* **EXERCISE DETAILS**
When you reach the line with "Computed properties of Nb4SbAsP2 (Pc)" in the data below, begin printing lines exactly, and stop once the line with "Property | PBEsol | PET-MAD-S 1.6" has been printed.

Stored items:

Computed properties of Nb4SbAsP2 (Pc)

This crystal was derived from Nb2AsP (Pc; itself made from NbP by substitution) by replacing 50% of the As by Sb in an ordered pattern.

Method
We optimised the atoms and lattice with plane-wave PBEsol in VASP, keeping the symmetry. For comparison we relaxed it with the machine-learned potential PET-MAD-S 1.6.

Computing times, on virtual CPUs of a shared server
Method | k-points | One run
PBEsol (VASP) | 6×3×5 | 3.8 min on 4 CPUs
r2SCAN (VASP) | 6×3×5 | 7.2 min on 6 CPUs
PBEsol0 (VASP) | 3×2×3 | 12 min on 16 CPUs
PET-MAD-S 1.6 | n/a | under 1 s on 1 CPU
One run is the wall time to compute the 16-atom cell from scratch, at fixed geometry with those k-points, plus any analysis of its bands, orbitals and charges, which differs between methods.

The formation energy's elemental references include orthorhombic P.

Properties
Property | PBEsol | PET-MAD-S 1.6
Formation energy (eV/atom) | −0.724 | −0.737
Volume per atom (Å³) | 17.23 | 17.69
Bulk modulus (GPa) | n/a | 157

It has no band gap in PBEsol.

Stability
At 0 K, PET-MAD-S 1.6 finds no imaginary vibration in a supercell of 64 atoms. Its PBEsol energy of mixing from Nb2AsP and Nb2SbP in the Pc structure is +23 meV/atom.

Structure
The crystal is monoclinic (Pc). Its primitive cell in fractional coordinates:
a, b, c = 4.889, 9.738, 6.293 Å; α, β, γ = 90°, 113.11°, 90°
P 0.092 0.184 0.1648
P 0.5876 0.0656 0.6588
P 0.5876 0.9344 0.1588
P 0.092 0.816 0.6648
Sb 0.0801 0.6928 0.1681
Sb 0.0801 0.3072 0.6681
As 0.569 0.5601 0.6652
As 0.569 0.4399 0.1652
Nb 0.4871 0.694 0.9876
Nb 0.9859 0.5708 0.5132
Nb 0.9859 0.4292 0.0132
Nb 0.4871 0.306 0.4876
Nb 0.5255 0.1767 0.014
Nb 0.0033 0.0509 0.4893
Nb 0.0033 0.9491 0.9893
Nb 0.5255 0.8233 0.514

==

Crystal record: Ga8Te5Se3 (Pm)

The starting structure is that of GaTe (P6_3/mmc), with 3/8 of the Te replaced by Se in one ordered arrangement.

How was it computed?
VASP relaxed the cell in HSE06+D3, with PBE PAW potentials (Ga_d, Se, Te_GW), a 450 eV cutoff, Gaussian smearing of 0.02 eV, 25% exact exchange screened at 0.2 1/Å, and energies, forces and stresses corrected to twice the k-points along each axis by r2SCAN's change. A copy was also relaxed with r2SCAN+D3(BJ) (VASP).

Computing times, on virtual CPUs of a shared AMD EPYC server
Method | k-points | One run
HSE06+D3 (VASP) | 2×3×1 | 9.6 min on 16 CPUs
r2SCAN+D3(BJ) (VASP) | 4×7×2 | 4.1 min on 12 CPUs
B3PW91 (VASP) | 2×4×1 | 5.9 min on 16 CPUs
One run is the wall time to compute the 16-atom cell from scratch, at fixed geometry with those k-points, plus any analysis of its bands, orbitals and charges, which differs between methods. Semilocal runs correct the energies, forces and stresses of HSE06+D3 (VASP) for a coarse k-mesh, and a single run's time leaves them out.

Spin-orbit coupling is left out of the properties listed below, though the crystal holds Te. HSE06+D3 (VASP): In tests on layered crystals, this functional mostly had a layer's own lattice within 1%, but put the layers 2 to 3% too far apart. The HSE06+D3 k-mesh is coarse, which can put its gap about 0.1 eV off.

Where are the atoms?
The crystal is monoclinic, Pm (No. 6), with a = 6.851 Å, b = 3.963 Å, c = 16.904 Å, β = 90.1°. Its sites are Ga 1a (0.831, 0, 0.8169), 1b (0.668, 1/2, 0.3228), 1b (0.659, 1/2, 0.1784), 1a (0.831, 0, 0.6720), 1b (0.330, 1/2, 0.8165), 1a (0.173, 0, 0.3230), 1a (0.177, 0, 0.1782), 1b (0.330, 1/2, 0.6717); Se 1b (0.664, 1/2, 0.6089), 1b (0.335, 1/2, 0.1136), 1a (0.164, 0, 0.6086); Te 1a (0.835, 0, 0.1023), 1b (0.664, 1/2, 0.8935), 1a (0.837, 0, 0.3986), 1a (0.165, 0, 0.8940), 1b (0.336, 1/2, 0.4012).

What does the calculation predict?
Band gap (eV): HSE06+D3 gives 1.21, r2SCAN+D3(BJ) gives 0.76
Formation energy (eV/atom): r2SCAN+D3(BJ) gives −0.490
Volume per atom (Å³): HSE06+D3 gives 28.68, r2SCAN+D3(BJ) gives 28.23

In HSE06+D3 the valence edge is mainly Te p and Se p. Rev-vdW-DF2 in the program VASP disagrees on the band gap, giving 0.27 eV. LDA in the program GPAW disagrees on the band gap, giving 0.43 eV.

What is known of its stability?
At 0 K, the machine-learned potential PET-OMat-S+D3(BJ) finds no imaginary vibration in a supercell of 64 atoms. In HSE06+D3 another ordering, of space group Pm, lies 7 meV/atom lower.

* **TASK RESPONSE**
Computed properties of Nb4SbAsP2 (Pc)

This crystal was derived from Nb2AsP (Pc; itself made from NbP by substitution) by replacing 50% of the As by Sb in an ordered pattern.

Method
We optimised the atoms and lattice with plane-wave PBEsol in VASP, keeping the symmetry. For comparison we relaxed it with the machine-learned potential PET-MAD-S 1.6.

Computing times, on virtual CPUs of a shared server
Method | k-points | One run
PBEsol (VASP) | 6×3×5 | 3.8 min on 4 CPUs
r2SCAN (VASP) | 6×3×5 | 7.2 min on 6 CPUs
PBEsol0 (VASP) | 3×2×3 | 12 min on 16 CPUs
PET-MAD-S 1.6 | n/a | under 1 s on 1 CPU
One run is the wall time to compute the 16-atom cell from scratch, at fixed geometry with those k-points, plus any analysis of its bands, orbitals and charges, which differs between methods.

The formation energy's elemental references include orthorhombic P.

Properties
Property | PBEsol | PET-MAD-S 1.6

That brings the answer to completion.